Sending Mock Emails with Docker

Introduction

I've been working on a new version of the plugin that allows people to subscribe to UConn Today. One of the goals was to see how the plugin handles sending emails to a listserv which has the subscriber list. I wanted something that was going to be easy to incorporate into the project which uses Docker.

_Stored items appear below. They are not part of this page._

DFT results

Q: What does DFT (PBE) give for a neutral lithium vacancy defect (next to 10 Li and 4 Mg) in triclinic Mg₂Li₃ (space group P-1, #2) (35 atoms/cell)?
A: The DOS near E_F (about ±0.4 eV) is 0.455 states/eV per atom.

Q: What does PBE+rVV10L give for rhombohedral Cu₃InO₂ (space group R-3m, #166)?
A: The DOS near E_F (about ±0.4 eV) is 0.109 states/eV per atom.

Q: What does rev-vdW-DF2 give for orthorhombic TaMo₂TiS₈ (space group Pmm2, #25)?
A: The DOS near E_F (about ±0.4 eV) is 0.499 states/eV per atom.

Task: estimate the revPBE result for fcc platinum (remark: doubtful: the average over energy may be far from the value at the Fermi level itself, and can even change the other way).
Answer: DOS near E_F (about ±0.4 eV) 1.495 states/eV per atom

Task: estimate the r2SCAN meta-GGA result for SnSi2Ge3 (space group P3m1).
Answer: DOS near E_F (about ±0.4 eV) 0.050 states/eV per atom

Task: estimate the vdW-DF result for a bismuth dopant on a tin site in trigonal SnGeSe₄ (space group P-3m1, #164) (site fraction 1/4).
Answer: DOS near E_F (about ±0.4 eV) 0.328 states/eV per atom

Q: What does r2SCAN meta-GGA give for a zinc dopant on an aluminum site (site 2 of 4) in monoclinic AlAg (space group Pm, #6) (site fraction 1/16)?
A: The DOS near E_F (about ±0.4 eV) is 0.281 states/eV per atom.

Q: What does WC give for LaTiO3 (space group R-3c)?
A: The DOS near E_F (about ±0.4 eV) is 0.433 states/eV per atom.

Q: What does MS2 give for trigonal CuAl₂ (space group P-3m1, #164)?
A: The DOS near E_F (about ±0.4 eV) is 0.262 states/eV per atom.

Q: What does r2SCAN meta-GGA give for a carbon dopant on a boron site in orthorhombic Mo₃B (space group Cmcm, #63) (site fraction 1/6)?
A: The DOS near E_F (about ±0.4 eV) is 0.603 states/eV per atom.

Q: What does DFT (PBEsol) give for P substituting for B in CrB (space group Cmcm) (1 in 12)?
A: The DOS near E_F (about ±0.4 eV) is 0.687 states/eV per atom.

Task: estimate the DFT (PBEsol) result for rhombohedral Al₄CuPt₃ (space group R3, #146) (remark: doubtful: the average over energy may be far from the value at the Fermi level itself, and can even change the other way).
Answer: DOS near E_F (about ±0.4 eV) 0.218 states/eV per atom

Task: estimate the DFT (PBEsol) result for a neutral platinum-on-cobalt antisite in monoclinic Pt₃CoGe₂Si₂ (space group Pm, #6) (32 atoms/cell).
Answer: DOS near E_F (about ±0.4 eV) 0.267 states/eV per atom

Task: estimate the RPBE result for a platinum dopant on a gold site in cubic AuIrMo₆ (space group Pm-3, #200) (site fraction 1/4) (remark: doubtful: the average over energy may be far from the value at the Fermi level itself, and can even change the other way).
Answer: DOS near E_F (about ±0.4 eV) 1.061 states/eV per atom

Q: What does r2SCAN meta-GGA give for orthorhombic TiHfB₄ (space group Immm, #71)?
A: The DOS near E_F (about ±0.4 eV) is 0.114 states/eV per atom.

Q: What does DFT-LDA give for rhombohedral Zr₂Al₄C₅ (space group R-3m, #166)?
A: The DOS near E_F (about ±0.4 eV) is 0.172 states/eV per atom.

Q: What does r2SCAN+SOC give for monoclinic W₂MoZrTe₈ (space group Pm, #6)?
A: The DOS near E_F (about ±0.4 eV) is 0.442 states/eV per atom.

Q: What does DFT (PBE) give for hexagonal Cu₅Sr (space group P6/mmm, #191) ((0001) biaxial strain, ε_∥ = +3%)?
A: The DOS near E_F (about ±0.4 eV) is 0.406 states/eV per atom.

Q: What does DFT (PBEsol) give for OsO2 (space group P42/mnm)?
A: The DOS near E_F (about ±0.4 eV) is 0.557 states/eV per atom.

Task: estimate the revTPSS result for trigonal Ti₂TaSi₃C₆ (space group P3m1, #156) (remark: doubtful: the average over energy may be far from the value at the Fermi level itself, and can even change the other way).
Answer: DOS near E_F (about ±0.4 eV) 0.181 states/eV per atom

Q: What does DFT (PBEsol) give for an antimony dopant on a silicon site (next to 2 Ni, 4 Pt and 2 Si) in monoclinic NiPt₃Si₄ (space group Pm, #6) (12.5% Sb doping)?
A: The DOS near E_F (about ±0.4 eV) is 0.302 states/eV per atom.

Q: What does r2SCAN meta-GGA give for Mg5Zn3 (space group Amm2)?
A: The DOS near E_F (about ±0.4 eV) is 0.276 states/eV per atom.

Q: What does rSCAN give for trigonal GaIn₂Sb₃ (space group P3m1, #156) ((0001) biaxial strain ε = +2% (a {111} plane of the underlying cubic structure)) (remark: doubtful)?
A: The DOS near E_F (about ±0.4 eV) is 0.041 states/eV per atom.

Q: What does DFT (PBEsol) give for Cl substituting for N (next to 3 Hf and 3 Zr) in HfZr2N3 (space group P-3m1) (1 in 12)?
A: The DOS near E_F (about ±0.4 eV) is 0.332 states/eV per atom.

Q: What does r2SCAN+rVV10 give for an antimony dopant on a tungsten site in hexagonal WNbS₂Se₂ (space group P-6m2, #187) (25% Sb doping) (remark: doubtful)?
A: The DOS near E_F (about ±0.4 eV) is 0.510 states/eV per atom.

Q: What does DFT-LDA give for a neutral interstitial carbon atom in hexagonal molybdenum mononitride (space group P6₃/mmc, #194) (32 atoms/cell)?
A: The DOS near E_F (about ±0.4 eV) is 0.409 states/eV per atom.

Task: estimate the DFT (PBEsol) result for a neutral interstitial oxygen atom in tetragonal Zr₂N (space group P4₂/mnm, #136) (24 atoms/cell).
Answer: DOS near E_F (about ±0.4 eV) 0.489 states/eV per atom

Q: What does DFT (PBE) give for a fluorine dopant on a nitrogen site (site 2 of 2) in trigonal NbTaN (space group P31m, #157) (site fraction 1/9)?
A: The DOS near E_F (about ±0.4 eV) is 0.480 states/eV per atom.

Q: What does optB88-vdW give for a neutral tellurium vacancy defect in hexagonal GaSc₆Te₂ (space group P-62m, #189) (27 atoms/cell)?
A: The DOS near E_F (about ±0.4 eV) is 1.221 states/eV per atom.

Task: estimate the rev-vdW-DF2 result for cubic BiCa₆SiN₂ (space group Fm-3m, #225).
Answer: DOS near E_F (about ±0.4 eV) 0.532 states/eV per atom

Q: What does r2SCAN meta-GGA give for a selenium dopant on an antimony site in rhombohedral AlInNSb (space group R3m, #160) (site fraction 1/7)?
A: The DOS near E_F (about ±0.4 eV) is 0.168 states/eV per atom.

Task: estimate the DFT (PBE) result for a cadmium dopant on an indium site (site 2 of 2) in hexagonal Ga₃In₂Sc₃ (space group P-6m2, #187) (25% Cd doping).
Answer: DOS near E_F (about ±0.4 eV) 0.826 states/eV per atom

Simulation summary

DFT-r2SCAN predicts that Be15PbSi16As32 (I-4, No. 82) has a density of 4.26 g/cc, a decomposition energy ΔE_d (compound minus competing phases) of 42 meV/atom and a cohesion energy of 3.78 eV per atom.

DFT-r2SCAN predicts that ordered Ta0.75Nb0.25C (P-6m2, No. 187) has a density of 12.77 g/cc, a decomposition energy ΔE_d (compound minus competing phases) of 5 meV/atom, a cohesion energy of 8.28 eV per atom and an electronic DOS g(E_F) of 0.17 per eV per atom.

DFT-r2SCAN predicts that MnGe2Se4 (R-3m, No. 166) has a density of 5.44 g/cc, a decomposition energy ΔE_d (compound minus competing phases) of 57 meV/atom, a cohesion energy of 3.43 eV per atom and an electronic DOS g(E_F) of 0.25 per eV per atom.

r2SCAN+U predicts that MgCoAs2O7 (P2_1/c, No. 14) has a density of 4.29 g/cc and a decomposition energy ΔE_d (compound minus competing phases) of 4 meV/atom.

When TaB (Cmcm) is measured, the density is 14.19 g/cm³ (orthorhombic, theoretical density). DFT-r2SCAN predicts that TaB (Cmcm) has a density of 14.19 g/cc, a decomposition energy ΔE_d (compound minus competing phases) of -69 meV/atom, a cohesion energy of 7.91 eV per atom and an electronic DOS g(E_F) of 0.20 per eV per atom.

DFT-r2SCAN gives Fe2Be (I4/mcm, No. 140) a density of 6.55 g/cc, a decomposition energy ΔE_d (compound minus competing phases) of 57 meV/atom, a cohesion energy of 4.44 eV per atom and an electronic DOS g(E_F) of 0.50 per eV per atom.

r2SCAN+rVV10 gives Ba2LaAg5S6 (C2/m, No. 12) a density of 5.78 g/cc, a decomposition energy ΔE_d (compound minus competing phases) of -18 meV/atom and a cohesion energy of 4.34 eV per atom.

r2SCAN+rVV10 predicts that ordered BiTe0.5Se2.5 (Cmcm, No. 63) has a density of 5.85 g/cc, a decomposition energy ΔE_d (compound minus competing phases) of 138 meV/atom, a cohesion energy of 2.78 eV per atom and an electronic DOS g(E_F) of 0.08 per eV per atom.

DFT-r2SCAN predicts that AcVO3 (Pm-3m, No. 221) has a density of 8.71 g/cc, a decomposition energy ΔE_d (compound minus competing phases) of 7 meV/atom, a cohesion energy of 6.63 eV per atom and an electronic DOS g(E_F) of 0.21 per eV per atom.

DFT-r2SCAN gives SrIr2Al9 (I4_1/amd, No. 141) a density of 5.88 g/cc, a decomposition energy ΔE_d (compound minus competing phases) of 22 meV/atom, a cohesion energy of 4.61 eV per atom and an electronic DOS g(E_F) of 0.46 per eV per atom.

DFT-r2SCAN gives Zn4Sn4O11 (P1) a density of 6.87 g/cc, a decomposition energy ΔE_d (compound minus competing phases) of 128 meV/atom and a cohesion energy of 4.20 eV per atom.

Experimentally, LiNiVO4 (spinel, Fd-3m) has a density of 4.328 g/cm³ (X-ray density). r2SCAN+U gives LiNiVO4 (lithium nickel vanadate) (Imma, No. 74) a density of 4.36 g/cc and a decomposition energy ΔE_d (compound minus competing phases) of -8 meV/atom.

r2SCAN+rVV10 gives Sc5CN4 (I4/m) a density of 4.20 g/cc, a decomposition energy ΔE_d (compound minus competing phases) of 100 meV/atom, a cohesion energy of 6.63 eV per atom and an electronic DOS g(E_F) of 0.28 per eV per atom.

r2SCAN+rVV10 predicts that CrP2O7 (P2_1, No. 4) has a density of 3.10 g/cc, a decomposition energy ΔE_d (compound minus competing phases) of 9 meV/atom and a cohesion energy of 5.37 eV per atom.

As measured, Y2Be2SiO7 (P-421m) has a density of 4280 kg/m³. DFT (LDA) predicts that Y2Be2SiO7 (P-421m) has a density of 4.59 g/cc and a decomposition energy ΔE_d (compound minus competing phases) of -22 meV/atom.

DFT-r2SCAN predicts that RbScO2 (R-3m, No. 166) has a density of 4.60 g/cc, a decomposition energy ΔE_d (compound minus competing phases) of -22 meV/atom and a cohesion energy of 5.53 eV per atom.

DFT-r2SCAN predicts that Ga2GeSe (I-42d, No. 122) has a density of 5.08 g/cc, a decomposition energy ΔE_d (compound minus competing phases) of -8 meV/atom and a cohesion energy of 3.37 eV per atom.

DFT-r2SCAN predicts that TiGe4O10 (P-1, No. 2) has a density of 5.79 g/cc, a decomposition energy ΔE_d (compound minus competing phases) of 22 meV/atom and a cohesion energy of 5.34 eV per atom.

DFT-HSE06 predicts that Mg16Cr7N24S (Pm, No. 6) has a density of 3.34 g/cc and a decomposition energy ΔE_d (compound minus competing phases) of 116 meV/atom.

r2SCAN+rVV10 predicts that RbCeTe2 (R-3m, No. 166) has a density of 5.02 g/cc, a decomposition energy ΔE_d (compound minus competing phases) of -128 meV/atom and a cohesion energy of 4.21 eV per atom.

r2SCAN+rVV10 predicts that Mg2Al2Po5 (P-3m1, No. 164) has a density of 6.49 g/cc, a decomposition energy ΔE_d (compound minus competing phases) of 42 meV/atom and a cohesion energy of 3.04 eV per atom.

DFT-r2SCAN gives Ba3Lu4O9 (R3, No. 146) a density of 8.07 g/cc, a decomposition energy ΔE_d (compound minus competing phases) of -12 meV/atom and a cohesion energy of 6.55 eV per atom.

DFT-r2SCAN gives Co3Sn2Si (P1) a density of 8.69 g/cc, a decomposition energy ΔE_d (compound minus competing phases) of 272 meV/atom, a cohesion energy of 4.12 eV per atom and an electronic DOS g(E_F) of 0.31 per eV per atom.

DFT-r2SCAN gives KZnAs (P6_3/mmc, No. 194) a density of 3.79 g/cc, a decomposition energy ΔE_d (compound minus competing phases) of -103 meV/atom and a cohesion energy of 2.34 eV per atom.

When NiSi (B31 (MnP type), Pnma) is measured, the density is 5.86 g/cm³. DFT-r2SCAN gives NiSi (Pmmn) a density of 6.37 g/cc, a decomposition energy ΔE_d (compound minus competing phases) of 61 meV/atom, a cohesion energy of 5.07 eV per atom and an electronic DOS g(E_F) of 0.25 per eV per atom.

The goal is to be able to send an email from the web server and then see it arrive at the mailhog SMTP server. After a lot of research (and not having any idea what I was doing), I found these two articles:

The architecture for testing the emails is to use two containers

  1. A web server with PHP that is configured to send emails using mhsendmail ("A sendmail replacement which forwards mail to an SMTP server."). This will be an extension of the php 7.2 docker image we use in all of our projects.
  2. An SMTP server image that uses mailhog which is "is an email testing tool for developers".

Updating the web server

Because we don't necessarily need email in every project, I decided create a new image based on our uconn/php72-official image. Based on the articles above, the other steps were pretty straightforward. But I got a little hung up on how Docker networking works so I'll describe the kinds of errors I got and how I fixed them. But first, here's the Dockerfile I used.

        
          FROM uconn/php72-official

COPY mhsendmail/php.ini /usr/local/etc/php/php.ini

RUN apt-get update 
  && apt-get install --no-install-recommends -y ca-certificates curl git nano 
  && rm -rf /var/lib/apt/lists/* 
  && curl -Lsf 'https://storage.googleapis.com/golang/go1.8.3.linux-amd64.tar.gz' | tar -C '/usr/local' -xvzf -

ENV PATH /usr/local/go/bin:$PATH
RUN go get github.com/mailhog/mhsendmail 
  && cp /root/go/bin/mhsendmail /usr/local/bin/mhsendmail        
    

Unlike in the articles I decided to keep the php.ini file in the repo for reference.

Docker Networking

Once I'd made a new image called mailhog-test, it was time to update my docker-compose file. So again, following the tutorials, I updated it like this.

        
          version: "3"
services:
  web:
    image: mailhog-test:latest
    environment:
    # wordpress env variables
    ports:
      - "80:80"
    volumes:
    # a bunch of volumes for wordpress
    links:
      - db:mysql
    privileged: true
  # the mailhog server
  mail:
    image: mailhog/mailhog:latest
    ports:
      - "1025:1025"
      - "8025:8025"
# other services below...        
    

Next, I went into the web server and tried to send an email with php.

        
          $ php -a
> mail("to.receiver@test.com", "Subject line", "message");        
    

But then I got....

Errors

The two most common errors were dial tcp 127.0.0.1:1025: getsockopt: connection refused and dial tcp: lookup mailhog on 127.0.0.11:53: no such host depending on how I tried to configure my hosts file. I could see that php was trying to send the email because of the port 1025 on localhost. But it wasn't getting there. But then it hit me!

Solution

When containers need to communicate with each other inside their network, they need to be referenced by the names of their services. In this case web and mail respectively. I was faithfully following the examples and had included this line in my php.ini file - sendmail_path = /usr/bin/mhsendmail --smtp-addr mailhog:1025. Note that it says mailhog:1025 as the address to go to. When I changed that to mail:1025 (the name of the service) it worked perfectly.

Conclusion

When working with Docker it always helps to try and think about what's going on with the application from Docker's perspective.

  • What's going on inside those containers?
  • What information is needed by the network?
  • Where are files and data trying to go?

Even though I'd networked other containers to each other, because I had no prior experience with email, I forgot to think about how the network worked. Fortunately, we now have an easy way to test email and see them come up in mailhog.